It could potentially be the last rate increase before Congress imposes a rate cap as part of a postal overhaul bill now awaiting action in conference committee. The Senate version of that bill includes a provision limiting the amount by which the Postal Service can increase its rates, a first for the agency.
"This is going to be a critically important case," said Art Sackler, a consultant for the Direct Marketing Association, whose membership accounts for 70 percent of all postage sold in the United States.
Sackler said that because a cap "will make things more difficult" for the Postal Service, the agency could take advantage of operating without a price ceiling for perhaps the last time. While Sackler admitted that "everybody's in the dark about what's going to be proposed," Ben Cooper, who represents direct mailers at Williams & Jensen, predicted the next rate increase "will be in the high single digits."
Because a rate increase proposal must clear both the Postal Board of Governors and Postal Rate Commission, it will likely be 10 months to a year before any price hike will go into effect.
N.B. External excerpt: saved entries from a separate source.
# Growing a film: the amorphous limit and substrates: Al2ZnW3O13, polymorph F2

The nominal charges in Al2ZnW3O13 are Al +3, Zn +2, W +6 and O -2.

Five copies of S1, of 114 atoms each, were melted in the learned potential at 4000 K, which is superheated and no melting point, and held there for 8 ps. Each liquid was relaxed as it stood, and also cooled from 3000 to 800 K at 68.8 K/ps and then relaxed.

To melt it, the crystal was expanded and heated in steps. The slowest element's mean square displacement in each step, as the median of the five, and then in each held liquid over its second half:
```
1200 K  0.62 Å²
1600 K  0.55 Å²
2000 K  1.02 Å²
2500 K  2.53 Å²
3200 K  5.84 Å²
4000 K  7.27 Å²
in the liquids: 9.9 17.7 12.1 11.4 12.2 Å²
```

Energies in meV/atom at 0 K. Strongest Bragg peak (S1 has 0.87; above 0.5 not counted as a glass). Share of the nominal anions bonded to another one.
```
melt  quench   E - E(S1)  V/V(S1)  Bragg peak  paired anions
   1  at once     +115.6     1.25        0.17           0.00
   2  at once     +122.8     1.19        0.16           0.00
   3  at once     +133.3     1.19        0.18           0.00
   4  at once     +136.5     1.24        0.17           0.00
   5  at once     +135.7     1.18        0.17           0.00
   1  cooled       +99.5     1.26        0.17           0.00
   2  cooled      +100.3     1.32        0.12           0.00
   3  cooled       +89.4     1.33        0.11           0.00
   4  cooled      +104.0     1.34        0.10           0.00
   5  cooled       +85.2     1.38        0.14           0.00
at once: 5 glasses, lowest +115.6, mean +128.8, standard deviation 9.2
cooled: 5 glasses, lowest +85.2, mean +95.7, standard deviation 8.0
```

The samples are small and were cooled in picoseconds, so a real amorphous film would lie lower, and the limit is an upper bound. The standard deviation is between melts, and leaves out the error of the potential. Only lattices were compared, with nothing calculated of the interface or of reactions at it. Matches in large cells often arise by chance.

The pair distribution of all atoms in S1 and in the cooled glasses, broadened by 0.05 Å.

Each close polymorph's matches follow. Planes are indexed in the conventional cell on the first line, and a positive strain stretches the film.

```
F2: P1, a b c 7.277 7.387 9.361, angles 81.3 81.3 61.0, from DFT, at this ordering's positions with shared sites taken as one
substrate  face        film plane  cells, film:substrate  area (Å²)  film's strains (%)
Pt         (1 1 1)     (0 0 1)                       1:7       46.8  +1.07 -1.50
MgF2       (1 1 0)     (0 1 1)                       1:4       78.8  +1.75 -1.52
TiO2       (1 1 0)     (0 1 1)                       1:4       76.5  -0.39 -2.28
substrates that match: 3 of 29
```

```
S4: P1, a b c 7.301 7.384 9.587, angles 80.3 80.2 60.8, from DFT
substrate  face        film plane  cells, film:substrate  area (Å²)  film's strains (%)
Pt         (1 1 1)     (0 0 1)                       1:7       46.8  +0.75 -1.38
MgF2       (1 1 0)     (0 1 1)                       1:4       78.8  +0.90 -1.90
substrates that match: 2 of 29
```

```
S12: P1, a b c 7.281 7.367 9.781, angles 104.2 93.2 119.0, from DFT
substrate  face        film plane  cells, film:substrate  area (Å²)  film's strains (%)
Pt         (1 1 1)     (0 0 1)                       1:7       46.8  +1.09 -1.38
substrates that match: 1 of 29
```

```
F1: P1, a b c 4.975 4.982 9.108, angles 89.8 79.1 79.7, from DFT, at this ordering's positions with shared sites taken as one
substrate  face        film plane  cells, film:substrate  area (Å²)  film's strains (%)
LiNbO3     (0 0 0 1)   (1 0 0)                       1:2       45.3  +2.67 -2.73
MgO        (1 1 1)     (1 0 0)                       1:6       45.5  +2.92 -2.50
Au         (1 1 1)     (0 1 -1)                      1:7       51.0  +1.59 +0.33
KTaO3      (1 1 0)     (0 1 0)                       2:4       89.7  +2.84 -2.01
LiF        (0 0 1)     (1 0 1)                      2:12       94.9  +2.43 -1.90
substrates that match: 5 of 29
```

```
S13: P1, a b c 5.110 5.111 8.765, angles 99.4 94.7 94.1, from DFT
substrate  face        film plane  cells, film:substrate  area (Å²)  film's strains (%)
MgO        (1 1 0)     (1 0 -1)                      1:4       49.6  +1.02 -0.07
Cu         (1 1 1)     (1 0 0)                      2:16       87.8  +1.19 -1.78
Al2O3      (1 1 -2 0)  (1 0 1)                       2:3      106.6  +0.13 -0.27
InP        (1 1 0)     (1 0 -1)                      2:4       98.0  +0.44 -0.65
LiF        (0 0 1)     (0 1 -1)                     2:12       94.9  +0.50 -0.98
Au         (1 1 1)     (0 1 -1)                     2:13       94.8  +1.39 -1.99
substrates that match: 6 of 29
```

```
F3: P1, a b c 7.345 7.414 9.670, angles 99.1 99.1 118.3, from DFT, at this ordering's positions with shared sites taken as one
substrates that match: 0 of 29
```

```
S5: P-1, a b c 7.519 7.654 8.782, angles 73.2 68.7 76.8, from DFT
substrate  face        film plane  cells, film:substrate  area (Å²)  film's strains (%)
BaF2       (1 1 1)     (0 0 1)                       2:7      115.2  +2.73 +0.11
Cu         (1 1 1)     (0 0 1)                      2:21      115.3  +2.76 +0.13
ZnO        (0 0 0 1)   (0 1 0)                      2:13      117.5  -1.53 -2.99
substrates that match: 3 of 29
```

```
S19: P1, a b c 7.307 7.369 9.751, angles 97.0 102.2 118.4, from DFT
substrate  face        film plane  cells, film:substrate  area (Å²)  film's strains (%)
Pt         (1 1 1)     (0 0 1)                       1:7       46.8  +1.04 -2.21
substrates that match: 1 of 29
```

```
S202: Pc, a b c 11.954 5.485 9.664, angles 90.0 108.1 90.0, from DFT
substrate  face        film plane  cells, film:substrate  area (Å²)  film's strains (%)
SrTiO3     (1 1 1)     (1 0 0)                       1:2       52.6  +0.47 -1.23
Pt         (1 1 1)     (1 0 0)                       1:8       53.5  +1.29 -0.42
ZnO        (0 0 0 1)   (1 0 0)                       1:6       54.2  +2.02 +0.29
KTaO3      (1 1 1)     (1 0 0)                       1:2       54.9  +2.66 +0.93
SiC        (0 0 0 1)   (0 0 1)                       1:8       65.5  +2.86 -2.94
GaAs       (1 1 0)     (0 0 1)                       1:3       67.7  +2.99 +0.26
substrates that match: 13 of 29, the first 6 shown
```

```
S244: P1, a b c 5.434 9.625 11.952, angles 108.3 93.9 91.1, from DFT
substrate  face        film plane  cells, film:substrate  area (Å²)  film's strains (%)
SrTiO3     (1 1 1)     (0 0 1)                       1:2       52.6  +1.79 -1.16
Pt         (1 1 1)     (0 0 1)                       1:8       53.5  +2.62 -0.35
GaP        (1 1 0)     (0 0 1)                       2:5      104.6  +0.97 -0.94
Si         (1 1 0)     (0 0 1)                       2:5      104.4  +0.88 -1.03
CaF2       (1 1 0)     (0 0 1)                       2:5      103.6  +0.48 -1.42
Cu         (1 1 1)     (0 0 1)                      2:19      104.3  +1.35 -1.58
substrates that match: 10 of 29, the first 6 shown
```

Those substrates' conventional cells, in Å, as relaxed in r²SCAN+rVV10:
```
Pt       Fm-3m     3.929 3.929 3.929
MgF2     P4_2/mnm  4.595 4.595 3.030
TiO2     P4_2/mnm  4.583 4.583 2.951
LiNbO3   R3c       5.115 5.115 13.844
MgO      Fm-3m     4.187 4.187 4.187
Au       Fm-3m     4.103 4.103 4.103
KTaO3    Pm-3m     3.982 3.982 3.982
LiF      Fm-3m     3.977 3.977 3.977
Cu       Fm-3m     3.561 3.561 3.561
Al2O3    R-3c      4.750 4.750 12.962
InP      F-43m     5.887 5.887 5.887
BaF2     Fm-3m     6.166 6.166 6.166
ZnO      P6_3mc    3.231 3.231 5.201
SrTiO3   Pm-3m     3.897 3.897 3.897
SiC      P6_3mc    3.074 3.074 10.063
GaAs     F-43m     5.649 5.649 5.649
GaP      F-43m     5.439 5.439 5.439
Si       Fd-3m     5.434 5.434 5.434
CaF2     Fm-3m     5.413 5.413 5.413
```

# A search for the first reaction for F1-1: CrGaS3O12

Its self-consistent runs, the preliminary ones and those for corrections included. Energies and band edges depend on the cutoff and k-points, and different programs and functionals share no zero
| Program | Functional | Cutoff (eV) | Cell | Å³/atom | k-points | Energy (eV) | Pressure (GPa) | Largest force (eV/Å) |
| --- | --- | --- | --- | --- | --- | --- | --- | --- |
| VASP | r2scan+rvv10 (spin) | 500 | S2O4 | 20.294 | 12 | −45.03893 |  | 0.1771 |
| VASP | r2scan+rvv10 | 600 | S2O4 | 16.910 | 12 | −45.15052 | −0.044 | 0.0152 |
| VASP | r2scan+rvv10 | 600 | S2O4 | 16.911 | 12 | −45.15011 | 0.001 | 0.0002 |
| VASP | r2scan+rvv10 | 600 | S2O4 | 16.911 | 42 | −45.15017 | −0.020 | 0.0004 |
| VASP | r2scan+rvv10 (spin) | 500 | Cr4S4O20 | 11.253 | 8 | −260.35743 |  | 0.3457 |
| VASP | r2scan+rvv10 (spin) | 600 | Cr4S4O20 | 10.891 | 8 | −260.70029 | 0.052 | 0.0203 |
| VASP | r2scan+rvv10 (spin) | 600 | Cr4S4O20 | 10.891 | 35 | −260.57648 | 0.121 | 0.0376 |
| VASP | r2scan+rvv10 | 500 | Cr4S4O20 | 10.891 | 16 | −255.51256 |  | 0.3279 |
| VASP | r2scan+rvv10 (spin) | 500 | Cr4S4O20 | 10.891 | 16 | −260.32650 |  | 0.1121 |
| VASP | r2scan+rvv10 (spin) | 500 | Cr4S4O20 | 10.891 | 16 | −259.05680 |  | 0.3895 |
| VASP | r2scan+rvv10 (spin) | 500 | Cr4S4O20 | 10.891 | 16 | −260.33361 |  | 0.1230 |
| VASP | r2scan+rvv10 (spin) | 500 | Cr4S4O20 | 10.891 | 16 | −259.04476 |  | 0.3866 |
| VASP | r2scan+rvv10 (spin) | 500 | Cr4S4O20 | 12.428 | 12 | −257.30930 |  | 2.2167 |
| VASP | r2scan+rvv10 (spin) | 500 | Cr4S4O20 | 12.428 | 12 | −255.87574 |  | 2.1833 |
| VASP | r2scan+rvv10 (spin) | 500 | Cr4S4O20 | 12.428 | 12 | −257.30831 |  | 2.2150 |
| VASP | r2scan+rvv10 (spin) | 600 | Cr4S4O20 | 10.891 | 20 | −260.56756 | 0.115 | 0.0754 |
| VASP | r2scan+rvv10 (spin) | 500 | Pt2S2 | 18.652 | 15 | −119.86767 |  | 0.0000 |
| VASP | r2scan+rvv10 | 600 | Pt2S2 | 18.459 | 15 | −119.88481 | 0.136 | 0.0000 |
| VASP | r2scan+rvv10 | 600 | Pt2S2 | 18.459 | 42 | −119.89360 | 0.064 | 0.0000 |
| VASP | r2scan+rvv10 | 600 | Pt2S2 | 18.459 | 40 | −119.89393 | 0.061 | 0.0000 |
| VASP | r2scan+rvv10 (spin) | 500 | Cr1Pt1O2 | 11.250 | 14 | −85.82101 |  | 0.0115 |
| VASP | r2scan+rvv10 (spin) | 600 | Cr1Pt1O2 | 11.104 | 28 | −85.85116 | 0.117 | 0.0134 |
| VASP | r2scan+rvv10 | 500 | Cr1Pt1O2 | 11.104 | 49 | −83.78691 |  | 0.4626 |
| VASP | r2scan+rvv10 (spin) | 500 | Cr1Pt1O2 | 11.104 | 49 | −85.84460 |  | 0.0268 |
| VASP | r2scan+rvv10 (spin) | 500 | Cr1Pt1O2 | 11.104 | 49 | −85.84460 |  | 0.0246 |
| VASP | r2scan+rvv10 (spin) | 500 | Cr2Pt2O4 | 11.104 | 67 | −171.74428 |  | 0.2099 |
| VASP | r2scan+rvv10 (spin) | 500 | Cr2Pt2O4 | 11.104 | 67 | −171.74427 |  | 0.2111 |
| VASP | r2scan+rvv10 (spin) | 500 | Cr2Pt2O4 | 11.104 | 24 | −171.73212 |  | 0.0038 |
| VASP | r2scan+rvv10 (spin) | 500 | Cr1Pt1O2 | 11.104 | 48 | −85.86139 |  | 0.0349 |
| VASP | r2scan+rvv10 (spin) | 500 | Cr2Pt2O4 | 11.104 | 57 | −171.79042 |  | 0.2215 |
| VASP | r2scan+rvv10 (spin) | 600 | Cr2Pt2O4 | 10.969 | 36 | −171.86570 | 0.193 | 0.0076 |
| VASP | r2scan+rvv10 (spin) | 600 | Cr2Pt2O4 | 10.980 | 33 | −171.84575 | −0.024 | 0.0013 |
| VASP | r2scan+rvv10 (spin) | 600 | Cr2Pt2O4 | 10.969 | 422 | −171.87191 | 0.247 | 0.0211 |
| VASP | r2scan+rvv10 (spin) | 600 | Cr2Pt2O4 | 10.980 | 436 | −171.87270 | 0.162 | 0.0366 |
| VASP | r2scan+rvv10 (spin) | 500 | O8Pt2S2 | 13.877 | 9 | −175.86005 |  | 0.0492 |
| VASP | r2scan+rvv10 | 600 | O8Pt2S2 | 13.089 | 6 | −175.96290 | 0.034 | 0.0079 |
| VASP | r2scan+rvv10 | 600 | O8Pt2S2 | 13.089 | 28 | −175.96321 | 0.009 | 0.0077 |
| VASP | r2scan+rvv10 (spin) | 500 | Ga1Pt8 | 15.180 | 9 | −421.29880 |  | 0.0827 |
| VASP | r2scan+rvv10 | 600 | Ga1Pt8 | 14.978 | 15 | −421.37117 | 0.207 | 0.0124 |
| VASP | r2scan+rvv10 (spin) | 500 | Ga1Pt8 | 14.978 | 29 | −421.27548 |  | 0.1358 |
| VASP | r2scan+rvv10 | 500 | Ga1Pt8 | 14.978 | 29 | −421.27548 |  | 0.1334 |
| VASP | r2scan+rvv10 | 600 | Ga1Pt8 | 14.978 | 42 | −421.31176 | 0.100 | 0.1336 |
| VASP | r2scan+rvv10 | 600 | Ga1Pt8 | 14.986 | 42 | −421.32246 | −0.071 | 0.0042 |
| VASP | r2scan+rvv10 (spin) | 500 | Pt6O8 | 12.548 | 6 | −360.60448 |  | 0.0000 |
| VASP | r2scan+rvv10 (spin) | 600 | Pt6O8 | 12.405 | 8 | −360.89674 | 0.152 | 0.0000 |
| VASP | r2scan+rvv10 (spin) | 600 | Pt6O8 | 12.405 | 8 | −360.89674 | 0.155 | 0.0000 |
| VASP | r2scan+rvv10 (spin) | 500 | Pt6O8 | 12.405 | 10 | −360.72692 |  | 0.0000 |
| VASP | r2scan+rvv10 | 500 | Pt6O8 | 12.405 | 10 | −360.72693 |  | 0.0000 |
| VASP | r2scan+rvv10 (spin) | 500 | Pt6O8 | 12.405 | 19 | −360.72693 |  | 0.0001 |
| VASP | r2scan+rvv10 (spin) | 500 | Pt6O8 | 12.405 | 18 | −360.72683 |  | 0.0005 |
| VASP | r2scan+rvv10 | 600 | Pt6O8 | 12.405 | 19 | −360.83041 | 0.403 | 0.0000 |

A spokesman for the Postal Service said that the increase would help the agency cover costs of gas for its delivery trucks, employee salaries, office renovations and other operating costs.
The bill in Congress would streamline the rate increase process by creating an independent Postal Regulatory Board, which would replace the existing Postal Rate Commission. The Postal Service did impose a 5.4 percent across-the-board increase in 2006 to contribute to its escrow fund.
The increase was noticeable to the public in the two-cent price hike of first-class stamps from 37 to 39 cents. The new increase being considered would affect all classes of mail.